A decentralized finance (DeFi) platform, Warp Finance, which had just gone live a week before, just became the latest victim of a flash loan attack, as per the announcement by the team. As per the announcement, the attacker had used the attack for siphoning off a whopping $8 million in stablecoins and they had managed to accomplish this by exploiting a bug that enabled them to borrow more than they were permitted to. According to Warp Finance, the exploiter had managed to get away with $7.7 million in stablecoins that had been on the lending platform. However, this doesn’t mean that all is lost.
The Warp Finance Team was quick to say that they already had plans in place for recovering about $5.5 million that had been stolen, which are still kept in the collateral vault. The DeFi platform also said that users had also seen a loss due to this attack would not have to suffer as the funds will be distributed to them. It was just before the hack that the Warp Finance team had informed the users to not deposit stablecoins into the DeFi platform as they had come to see some irregularities.

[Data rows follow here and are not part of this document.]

{"compound": "InHgMgCuTe4", "space_group": "I-4, tetragonal", "method": "HSE06 hybrid DFT", "cell volume per atom [Å³/atom]": 32}
{"compound": "BeCd2BaO4", "space_group": "I-42m, tetragonal", "method": "HSE06 hybrid DFT", "theoretical band-gap energy [eV]": 2.5}
{"compound": "GaLuF6", "space_group": "R-3, rhombohedral", "method": "r2SCAN meta-GGA", "ΔH_f [eV per atom]": -3.6}
{"compound": "aluminium arsenide", "space_group": "P63, hexagonal", "method": "HSE06 hybrid DFT", "theoretical minimum direct energy gap [eV]": 2.61, "measured": "AlAs (zincblende, F-43m): smallest direct gap 3.14 eV (300 K, transmission)"}
{"compound": "Ag5Sr3S6", "space_group": "P31m, trigonal", "method": "r2SCAN meta-GGA", "ΔH_f [eV per atom]": -1.1}
{"compound": "ZrSc2Ge3(230) slab", "space_group": "Pnma, orthorhombic", "method": "r2SCAN meta-GGA", "surface energy per unit area [J m-2]": 1.1}
{"compound": "La3Al8C8", "space_group": "P-3m1", "method": "r2SCAN meta-GGA", "theoretical band-gap energy [eV]": 0.0}
{"compound": "Ga2MgTe4", "space_group": "I-4, tetragonal", "method": "r²SCAN with spin-orbit coupling", "r2SCAN+SOC band gap [eV]": 1.52}
{"compound": "GaNiSb", "space_group": "F-43m, cubic", "method": "r2SCAN meta-GGA", "cell volume per atom [Å³/atom]": 18}
{"compound": "Mo5VCa6O24", "space_group": "P-1, triclinic", "method": "r²SCAN+U", "cell volume per atom [Å³/atom]": 13}
{"compound": "Zn7Ni16Tm6", "space_group": "Fm-3m, cubic", "method": "r2SCAN meta-GGA", "ρ_calc [g/cm^3]": 9.74, "E_hull (compound itself excluded from the hull) [meV atom⁻¹]": 8, "DOS at the Fermi level [per eV per atom]": 0.47}
{"compound": "MnSn2", "space_group": "I4/mcm", "system": "(211) surface", "method": "r2SCAN meta-GGA", "surface energy per unit area [J m-2]": 0.8}
{"compound": "SrLaZnTaO6", "space_group": "P21", "system": "(100) surface", "method": "r2SCAN meta-GGA", "IP [eV]": 6.0}
{"compound": "TaTbNd2N4(20-1) slab", "space_group": "C2/c, monoclinic", "method": "r2SCAN meta-GGA", "remark": "on (20−1), with the saddle 0.29 eV below the gas", "r2SCAN NH3(g) dissociative chemisorption barrier [eV]": 0.00}
{"compound": "Hf2Sc3B4N3", "space_group": "P63/mmc, hexagonal", "method": "r2SCAN meta-GGA", "cell volume per atom [Å³/atom]": 11}
{"compound": "NdBN2", "space_group": "R-3c, rhombohedral", "method": "r2SCAN meta-GGA", "cell volume per atom [Å³/atom]": 12}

{"formula": "SiO2(101) (α-cristobalite, OSiMe3: 2.4 nm⁻², OH: 2.4 nm⁻²)", "case": "C atom (in C5H8O2; bonded to H and 2 C) of reacted acetylacetone (enol) (turned into C6H11O2 (with CH3 from the slab, on Si)), adsorbed at an areal density of 0.61/nm²", "xc": "HSE06 ΔSCF on r²SCAN+rVV10 geometries", "remark": "not checked against measurements; one of several forms of this termination; other products may be lower", "core-level C 1s binding-energy shift (relative to C bonded to H and 2 C in gaseous Hacac) [eV]": -1.73}
{"formula": "Ir(111), with a quarter layer of O in fcc hollows (2×2)", "case": "C atom (in CH3; bonded to 3 H, and to Ir of the surface; one of 2 alike) of reacted GaMe3 (split into CH3Ga (on Ir) and 2 × CH3 (on Ir)), coverage 0.98 per nm²", "xc": "PBEsol ΔSCF on r²SCAN+rVV10 geometries", "remark": "not checked against measurements; other products may be lower", "core-level C 1s binding-energy shift (relative to C bonded to 3 H and Ga in gaseous GaMe3, after adding the adsorbate-free surface's work function) [eV]": -1.15}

Calculated properties

We ran r²SCAN on the (110) surface of KFeO2 in I-42d and found that its surface energy is 1.01 J/m2.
* A15 AuNb3, vanadium-on-niobium substitution, doped with 16.7% vanadium: r2SCAN lattice constant a 5.173 Å, mean distance from the doped site to its 14 nearest neighbours 3.001 Å, change in volume per atom -2.504 %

First-principles data

Q: What does harmonic transition-state theory on rev-vdW-DF2 give for CH<sub>3</sub>C(O)CC(CH<sub>3</sub>)O* → CH<sub>3</sub>CCC(CH<sub>3</sub>)O* + O* on Mo(110) (remark: this method missed its lab check on barriers)?
A: The log10 k<sub>f</sub>(200 °C) in s⁻¹ is 9.8, the log10 k<sub>f</sub>(300 °C) in s⁻¹ is 10.3, the log10 k<sub>f</sub>(400 °C) in s⁻¹ is 10.7 and the base-10 logarithm of the per-site reverse rate constant in s⁻¹ at 300 °C and unit coverages is -4.9.

Q: What does harmonic transition-state theory on rev-vdW-DF2 give for the reaction Ru(tmm)* → Ru(CH2C(CH)CH2)* + H* on Ru(10-11) (tmm: trimethylenemethane) (remark: this method missed its lab check on barriers)?
A: The log10 k<sub>f</sub>(200 °C) in s⁻¹ is 10.2, the log10 k<sub>f</sub>(300 °C) in s⁻¹ is 10.7, the log10 k<sub>f</sub>(400 °C) in s⁻¹ is 11.0 and the base-10 logarithm of the per-site reverse rate constant in s⁻¹ at 300 °C and unit coverages is 7.3.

As far as Warp is concerned, the protocol had been launched at the end of October and the official launch of the platform had been made on December 9th.
What does this mean? This means that it took only eight days after the launch of the platform for it to see a theft of around $7.7 million, which makes its introduction and entrance into the relentless world of decentralized finance exploits as a rather harsh one. The flash loan attack that happened at Warp Finance involves users borrowing collateral and then returning it through a single transaction, after they have used the same assets for manipulating the price. A white hat hacker, Emiliano Bonassi, put in some effort for investigating the attack.
He is convinced that multiple ‘flash swaps’ had been involved in the attack and three liquidity pools of Uniswap had also been involved. These three pools of the decentralized exchange included Wrapped BTC, USDT and USDC. Two loans from a crypto trading platform dYdX were also involved in the flash loan attack, which involved Ether and DAI. This assessment from Bonassi makes it clear that the flash loan attack had been planned well in advance, as there were a number of steps that were part of the process.
Sadly, DeFi protocols across the board have had to deal with the problem of flash loan attacks, as Compound had to deal with a loss of $89 million while Harvest Finance ended up losing a total of $34 million. This doesn’t include the numerous exploits and thefts that had occurred due to exploited codes and more. Nonetheless, these decentralized finance (DeFi) protocols have come a long way before they begin finding their feed and it appears that they are going to learn some very expensive lessons on the way. Warp has promised to provide a more detailed post-mortem to its clients.